Under the faithfulness assumption, constraint-based structure learning algorithms are natural. However, it is unclear whether these algorithms are still natural structure learning algorithms once the faithfulness assumption is relax, and no concrete algorithm is provided in \cite{Sad}. Thus, without assuming faithfulness, we aim to provide a general concrete natural structure learning algorithm that relaxes the consistency conditions in Proposition \ref{prop1}. 

As usual in constraint-based causal learning, we assume the availability of a \emph{conditional independence oracle}---given a probability distribution \(P\), we can determine with certainty whether conditional independence statements are true. In practice, conditional independence statements need to be estimated from the data using methods such as HSIC testing \citep{HSIC}, and is shown to be in general, a hard problem \citep{hard}.

\section{Theory and Methods}\label{tnm}
Here, we present our relaxation of the theory of natural structure learning algorithms and the practical algorithm.
\subsection{Theory}
\begin{defn}[V-OUS and collider-stability]\label{v-ousdef}
    A distribution \(P\) is V-OUS and collider-stable wrt DAG \(G\) if for all v-configuration \(i\sim  k\sim j\) in \(G\):
    \begin{enumerate}
        \item \emph{(V-Ordered upward stability (V-OUS))}. If \(i\sim  k\sim j\) is a non-collider,
        then
        for all \(C\subseteq V\backslash\{i,j,k\}\), 
        we have 
        \(i\ci j\cd C\Rightarrow i\ci j\cd C\cup \{k\}\).
        \item \emph{(Collider-stability)}. If \(i\xrightarrow[]{}k\xleftarrow{}j \), then  
        there exists \(C'\subseteq V\backslash\{i,j,k\}\)  such that \(i\ci j\cd C'\).
    \end{enumerate}
\end{defn}

%Collider-stable has related notions such as 
Collider-stability is related to 
\emph{orientation faithfulness}, which states that the graph is faithful up to v-configurations in the graph \citep{rams}. However %collider-stable
collider-stability
is much weaker, even than the Markovian assumption.
\begin{prop}[Collider-stable is very weak]\label{weak}
    If \(P\) is Markovian to \(G\), then \(P\) is collider-stable wrt \(G\).
\end{prop}


V-OUS and collider-stability
can be seen as local versions of ordered stabilities for the purposes of learning DAGs. In the case of DAGs, V-OUS can be seen as a relaxation of OUS since the implication \(i\ci j\cd C\Rightarrow i\ci j\cd C\cup \{k\}\) in Definition \ref{v-ousdef} only has to hold for \(i,j,k\) that are non-colliders in \(G\). Likewise, collider-stable is implied by ODS and can be seen as a relaxation.

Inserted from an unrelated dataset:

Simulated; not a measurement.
{"formula": "Na3BiNp2Se6", "space_group": "C2/m", "property": "effective masses", "method": {"name": "r²SCAN+rVV10 without spin–orbit coupling or phonons, as the bare bands' conductivity masses, averaged over each edge's carriers at 300 K", "program": "The DFT code and BoltzTraP2 26.3.1"}, "notes": ["A carrier's mass is the harmonic mean over directions.", "The distance to the next band is the least at one k-point, among the states within 0.1 eV of the edge.", "The moments are held in their order, which a real crystal may have lost at 300 K. Another order, even of nearly the same energy, can halve or double a heavy mass.", "Values are capped at 50 mₑ. A heavier mass is only rough, and the interpolation's noise can make it far too light.", "In reality an actinide's 5f bands are much changed by spin–orbit coupling and by correlation, which are left out, so the figures for any edge that is made of them are only a rough guide.", "The remaining notes are on the crystal's structure and ground state.", "A partly filled 5f shell has several states in r²SCAN, and a calculation can end in one that is up to 0.1 eV per atom above the lowest, with another gap and another ranking of the magnetic orders.", "The ground state's moments on neptunium are the spins alone, without the orbital moments that spin–orbit coupling brings. The real moments on neptunium, and their order, may be quite different, or they may vanish.", "r²SCAN puts the filled 5f levels of neptunium too high and the empty ones too low, so the real gap may be much wider than r²SCAN's.", "The ground state's band edges weren't searched for again with spin–orbit coupling, so its gap with that may be too wide. The ground state's two gaps alone don't show whether spin–orbit coupling has inverted the bands.", "With spin–orbit coupling a gap in r²SCAN+rVV10 is usually too narrow, unless the bands are inverted, so it needn't be nearer the real one than the gap without.", "r²SCAN+rVV10 can choose the wrong magnetic order, or give one to a crystal that really has none."], "caution": "Some of these results are doubtful; see the notes after them.", "structure": {"cell": {"a": 7.347, "b": 12.654, "c": 7.288, "beta": 109.37}, "sites": [["Na", "2a", 0, 0, 0], ["Na", "4g", 0, 0.3372, 0], ["Bi", "2d", 0, 0.5, 0.5], ["Np", "4h", 0, 0.1684, 0.5], ["Se", "4i", 0.246, 0, 0.7384], ["Se", "8j", 0.2473, 0.3334, 0.7409]], "relaxed_in": "r²SCAN+rVV10", "starting_structure": "a calculated one from the Alexandria database"}, "values": {"electron_mass_mₑ": 1.5, "electron_masses_by_direction_mₑ": {"at 17° from the normal to the bc plane": 1.1, "along b": 1.3, "at 17° from c": 2.9}, "electron_density_of_states_mass_mₑ": 2.0, "effective_density_of_conduction_states_at_300_K_per_cm3": 7.1e+19, "distance_to_the_next_conduction_band_of_its_spin_eV": 0.02, "hole_mass_mₑ": 11, "hole_masses_by_direction_mₑ": {"along a": 4.0, "normal to the ab plane": "over 50", "along b": "over 50"}, "hole_density_of_states_mass_mₑ": 14, "effective_density_of_valence_states_at_300_K_per_cm3": 1.3e+21, "distance_to_the_next_valence_band_of_its_spin_eV": 0.0}, "ground_state": {"method": "r²SCAN+rVV10", "program": "dft", "energy_above_hull_meV_per_atom": 2, "magnetic_order": "antiferromagnetic", "kind_of_order_is_decided_in_this_method": false}, "notes_on_the_results": {"notes": ["Spin–orbit coupling, which is left out, takes much of r²SCAN+rVV10's gap, so the real masses may be far from these, and even several times lighter.", "Holes: 3.95 mₑ along a, 180 normal to the ab plane and 190 along b, with a harmonic mean of 11.4. Their density-of-states mass, with all bands and valleys, is 14.0 mₑ. At the edge's own wavevector, the next band of its spin lies 0.11 eV lower. Among the states within 0.1 eV of the edge, that vertical distance falls to zero.", "The gap of these bands, 1.39 eV, is well under HSE06's, 2.39, so their edges may be other states than the real ones, or have other shapes.", "The magnetic cell is twice as large as the crystal's primitive cell. That folds the bands, so the next band can be the same one, brought from another wavevector.", "The remaining notes are on the crystal's structure and ground state.", "Its orders lie further apart than couplings of spins could put them, mostly by their fillings of the 5f orbitals, so the order is in doubt."], "on_the_method": {"known_error": "We have no test on magnets or on bands as narrow as its holes', whose masses depend strongly on the functional, and whose real carriers often hop as small polarons."}}, "run_times": {"this_property": ["r²SCAN+rVV10 single point with band energies, 8 runs (24 atoms, 80 k-points, spin-polarised): from 96 s (bands at 30 k-points) to 23 min (bands at 320 k-points) on 16 vCPUs (Intel Xeon), summing to 87 min.", "BoltzTraP2, band interpolation and Boltzmann transport (24 atoms, 32 bands, 461 irreducible k-points): 10 s on 4 vCPUs (AMD EPYC).", "Together these used 23 vCPU-hours."]}}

\begin{defn}[Localised Natural Structure learning (LoNS) algorithm]\label{lonsdef}An algorithm that takes input distribution \(P\), and outputs \(G(P)\) is localised natural if:
    \begin{enumerate}
        \item \(\text{\emph{sk}}(P)=\text{\emph{sk}}(G(P))\).
        \item \(P\) is V-OUS and collider-stable wrt \(G(P)\).
    \end{enumerate}
\end{defn}
Note that the above is the same with natural structure learning algorithms, just that one of the requirements is relaxed, namely Condition 2 in Definition \ref{lonsdef}. 
%As such, 
Thus, just like natural structure learning algorithms, all constraint-based algorithms that work under faithfulness are localised natural.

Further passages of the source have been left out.